Modifications & Variations
Parsva Bakasana can add exciting variety to your regular routine, but it's important to remember that yoga is a practice — you will very likely fall out of the pose when learning it! If you'd like to deepen or lighten the pose, try these simple changes to find a variation that works best for you:
- For extra support, rest your forehead on a yoga block, bolster, or folded blanket as you lift your feet from the floor.
- If it's difficult to lift both feet at the same time, lift one leg at a time until you have built up enough strength and confidence to raise them together.
- For a greater challenge, rest your thighs on only one arm; do not rest your outer hip on the opposite arm. For example, follow Steps 1-6 of the Instructions, listed above. In Step 7, center your thighs along your left upper arm. Press all of your body's weight onto that arm as you lift your feet.
- For even more of a challenge, extend both legs straight out to the side. Keep your feet in line with your hips and press through the balls of your feet.
- More experienced students can jump from Side Crow Pose directly into Chaturanga, and then continue to flow through a vinyasa.
- Advanced students can move directly from Tripod Headstand (Sirsasana) into Side Crow Pose, and then move from Side Crow back into Headstand.
Practicing Parsva Bakasana will improve your coordination and your concentration. Keep the following information in mind when practicing this pose:
- Set a pile of blankets or a pillow in front of you.
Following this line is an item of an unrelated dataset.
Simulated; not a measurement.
{"material": "amorphous Al₀.₉Zr₀.₁O₁.₃₃N₀.₁₅ on SiGe", "family": "amorphous insulators on silicon, germanium and other cubic channels", "design": {"channel": "SiGe", "host": "Al", "guest": "Zr", "share": 0.1, "nitrogen": 0.1}, "what": "one periodic stack of amorphous Al₀.₉Zr₀.₁O₁.₃₃N₀.₁₅ and SiGe(001), with two interfaces", "formula": "Al52Zr6Ge44N10O91Si44", "method": "A stack is periodic, with two abrupt interfaces on SiGe(001), and has no native oxide, interlayer, hydrogen or fixed charge. The insulator has just enough extra anions to take the electrons of the faces' cut bonds. The channel is an unstrained, ordered cell of eight atoms, and not a random alloy. The insulator was melted and quenched between the faces by the learned potential PET-MAD, with every mass set to 25 u, under restraints that keep the channel whole, its back bonds free of anions, the anions apart and the film unpolarised. Then r²SCAN relaxed it for up to about eight steps at one k-point, with the channel's inner planes held, and lined up the two sides by the potentials at their atoms. The insulator's edges are medians over 6 cells of the glass alone, which PET-MAD quenched and r²SCAN relaxed. They are from PBE0 with 1/ε∞ of exact exchange, in one snapshot of PET-MAD's zero-point and 300 K vibrations. The channel's edges are HSE06's at r²SCAN's lattice, with the valence edge raised as spin–orbit coupling raises r²SCAN's. The code is our DFT code, but for the channel's lattice and spin–orbit shift and the glass's ε∞, which are VASP's.", "check_against_measurements": {"summary": "This method failed its check, against internal photoemission from one group on 12 channels and photoemission from seven groups on silicon. Between channels, a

If you fall forward, you will land on something soft.
- Spread your fingers wide and distribute your weight evenly across both palms and all fingers.
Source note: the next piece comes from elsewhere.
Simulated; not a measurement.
{"material": "amorphous Co₅₈Si₁₈B₁₆Zr₈", "nominal_atomic_percent": {"B": 16.0, "Co": 58.0, "Si": 18.0, "Zr": 8.0}, "how_its_cells_were_made": "The learned potential PET-OMat-S 1.0 cooled 4 melts of about 100 atoms (starting temperature 3000 to 3200 K) at 83 to 89 K/ps, with its pressure corrected to DFT's, to 45% of their starting temperature, and then to 300 K in a few ps. VASP, in r²SCAN at one k-point, with collinear spin from a ferromagnetic start, then relaxed each glass's atoms and volume at 0 K. So fast a quench leaves more disorder than a real glass has, and the composition may really crystallise or unmix.", "cell": "Number 1 of 4. One cell's values scatter about the glass's.", "atoms_in_the_cell": {"B": 16, "Co": 58, "Si": 18, "Zr": 8}, "structure": {"method": "A learned potential's quench, relaxed in r²SCAN by VASP.", "cubic_cell_side_angstrom": 10.284, "positions_angstrom": {"B": [[8.4, 1.51, 9.16], [5.25, 2.49, 3.16], [3.56, 9.31, 5.16], [8.15, 1.52, 3.64], [4.22, 8.45, 6.6], [6.99, 2.41, 10.13], [10.1, 0.23, 6.19], [7.0, 2.78, 2.93], [9.2, 0.51, 2.53], [2.16, 0.84, 8.66], [5.02, 9.39, 10.03], [2.39, 6.21, 5.13], [2.46, 9.82, 1.14], [4.1, 3.48, 4.19], [1.32, 0.02, 9.96], [3.98, 6.91, 2.76]], "Co": [[8.5, 4.21, 6.85], [8.19, 0.53, 5.42], [5.33, 2.58, 1.08], [0.56, 0.63, 1.42], [9.27, 8.55, 6.29], [7.91, 6.62, 6.52], [3.16, 0.03, 7.07], [10.04, 8.81, 2.25], [0.37, 3.82, 7.64], [4.3, 4.12, 7.71], [0.63, 5.22, 3.78], [7.92, 5.59, 2.79], [0.39, 6.0, 9.82], [6.57, 8.03, 0.03], [0.1, 6.61, 1.91], [4.61, 4.92, 5.51], [2.25, 5.16, 8.62], [6.76, 0.35, 9.66], [5.92, 7.36, 2.69], [2.25, 4.32, 6.07], [3.98, 8.2, 1.19], [4.31, 0.46, 1.27], [9.13, 7.31, 4.15], [3.1, 9.47, 9.46], [5.37, 9.16, 8.08], [5.85, 4.24, 9.68], [4.42, 9.4, 3.36], [4.23, 5.44, 1.36], [4.01, 1.42, 4.21], [8.84, 10.21, 7.88], [3.07, 5.23, 3.55], [2.44, 2.74, 8.23], [7.9, 9.43, 3.11], [6.21, 0.76, 3.67], [9.0, 3.5, 9.47], [0.23, 1.5, 9.15], [0.96, 9.66, 7.92], [7.52, 3.74, 1.24], [5.1, 0.3, 5.9], [2.44, 1.81, 0.32], [3.38, 3.0, 2.32], [2.05, 2.74, 4.39], [7.01, 2.67, 8.15], [1.85, 0.18, 5.04], [5.66, 4.44, 3.06], [3.26, 6.43, 6.95], [2.37, 0.69, 2.84], [1.11, 1.72, 6.6], [10.23, 1.47, 4.13], [1.78, 4.51, 1.3], [8.98, 3.4, 3.31], [5.61, 6.89, 6.78], [9.81, 7.8, 8.46], [4.15, 7.29, 4.76], [7.4, 1.21, 1.64], [1.16, 8.43, 0.37], [2.08, 8.23, 6.1], [10.04, 9.47, 4.4]], "Si": [[6.4, 4.81, 7.39], [6.39, 5.78, 1.02], [8.13, 7.56, 1.82], [1.9, 7.58, 8.55], [7.46, 8.32, 8.12], [6.17, 9.52, 1.66], [8.67, 5.13, 4.83], [6.79, 0.57, 7.28], [9.07, 2.07, 7.18], [9.25, 2.07, 0.85], [3.61, 2.35, 6.22], [0.94, 3.6, 9.8], [0.03, 3.47, 5.35], [6.33, 6.06, 4.58], [2.33, 6.61, 0.99], [9.62, 4.6, 1.3], [0.95, 2.73, 2.41], [3.63, 3.82, 10.1]], "Zr": [[1.92, 8.12, 3.44], [9.0, 9.5, 0.05], [4.62, 6.69, 9.22], [6.64, 8.72, 5.25], [8.14, 5.88, 9.22], [0.34, 6.15, 6.55], [6.47, 2.81, 5.39], [4.64, 1.51, 8.83]]}}, "density": {"method": "The volume that VASP's r²SCAN gave after the learned potential's quench.", "known_error": "Against 31 measured amorphous metals it was 3% high on average, and its root-mean-square error in a change was 9%.", "g_per_cm3": 7.37}}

- Tuck in tightly! Keep your heels and buttocks drawn close together.
- Keep your spine rounded.
- Look forward as much as you can without compressing your neck. Looking down or back toward your heels will cause you to fall.
- Draw your abdominal muscles in strongly.
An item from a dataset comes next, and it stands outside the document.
"O", "Ga", "Ga", "Ga", "O", "O", "O", "Ga", "Ga", "Ga", "O", "O", "O", "O", "O", "O", "Ga", "Ga", "Ga", "O", "O", "O", "Ga", "Ga", "Ga", "O", "O", "O", "O", "O", "O", "Ga", "Ga", "Ga", "O", "O", "O", "Ga", "Ga", "Ga", "O", "O", "O", "O", "O", "O", "Ga", "Ga", "Ga", "O", "O", "O", "Ga", "Ga", "Ga", "O", "O", "O", "O", "O", "O", "Ga", "Ga", "Ga", "O", "O", "O", "Ga", "Ga", "Ga", "O", "O", "O", "V", "V", "V", "Pt", "Pt", "Pt", "Pt", "Pt", "Pt", "V", "V", "Pt", "Pt", "Pt", "Pt", "Pt", "Pt", "V", "V", "Pt", "Pt", "Pt", "Pt", "Pt", "Pt", "V", "V", "Pt", "Pt", "Pt", "Pt", "Pt", "Pt", "V", "V", "Pt", "Pt"], "cartesian_positions_angstrom": [[-0.734, 8.796, -15.372], [-2.8, 6.87, -14.691], [-0.456, 4.016, -14.858], [1.744, 5.636, -15.208], [1.878, 8.194, -14.354], [-0.409, 11.403, -14.367], [-0.238, 6.716, -13.763], [-0.467, 1.427, -13.146], [1.831, 3.256, -13.532], [0.045, 9.317, -12.843], [-1.803, 3.766, -12.54], [-3.229, 5.693, -12.466], [0.301, 4.989, -12.203], [2.921, 5.123, -12.029], [1.679, 7.468, -11.88], [0.168, 6.198, -10.762], [-3.092, 6.305, -10.77], [2.926, 6.579, -10.571], [1.593, 3.435, -10.348], [-0.065, 9.586, -10.36], [-1.478, 3.378, -10.193], [1.456, 8.458, -9.972], [0.082, 2.428, -9.836], [-1.51, 8.457, -9.921], [-1.52, 6.602, -9.553], [0.01, 0.549, -9.462], [1.512, 6.587, -9.241], [-0.015, 10.859, -8.938], [-1.519, 4.729, -8.885], [1.544, 4.679, -8.805], [-3.032, 6.749, -8.144], [-0.035, 6.749, -8.108], [3.067, 6.77, -8.04], [-3.042, 4.848, -7.46], [3.042, 4.82, -7.422], [0.003, 4.818, -7.405], [1.518, 9.051, -7.212], [0.001, 2.932, -7.11], [-1.522, 9.054, -7.142], [-3.036, 8.073, -6.805], [-0.004, 8.105, -6.788], [-1.522, 1.988, -6.749], [-1.529, 5.175, -6.29], [0.01, 11.294, -6.296], [1.519, 5.214, -6.271], [3.033, 7.602, -5.021], [0.004, 7.612, -5.044], [-3.039, 7.598, -5.046], [-1.519, 4.751, -4.484], [0.0, 10.878, -4.484], [1.519, 4.751, -4.484], [-1.519, 9.885, -4.196], [0.0, 3.757, -4.196], [1.519, 9.885, -4.196], [-1.519, 7.976, -3.866], [0.0, 1.848, -3.866], [1.519, 7.976, -3.866], [-1.519, 6.085, -3.178], [0.0, 12.213,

- Straighten your arms as much as you can.
- Keep in mind that nearly everyone falls when learning this pose!
Fly to the Side
If you're new to arm balances, Parsva Bakasana might seem out of reach. But with practice and dedication, you will be able to lift both feet and balance. Try practicing with your hip resting on your arm for support before moving into the legs-only version. And try not to get frustrated! It's normal to fall while learning this pose. It might seem difficult at first, but with consistency and patience, you'll find your wings soon enough.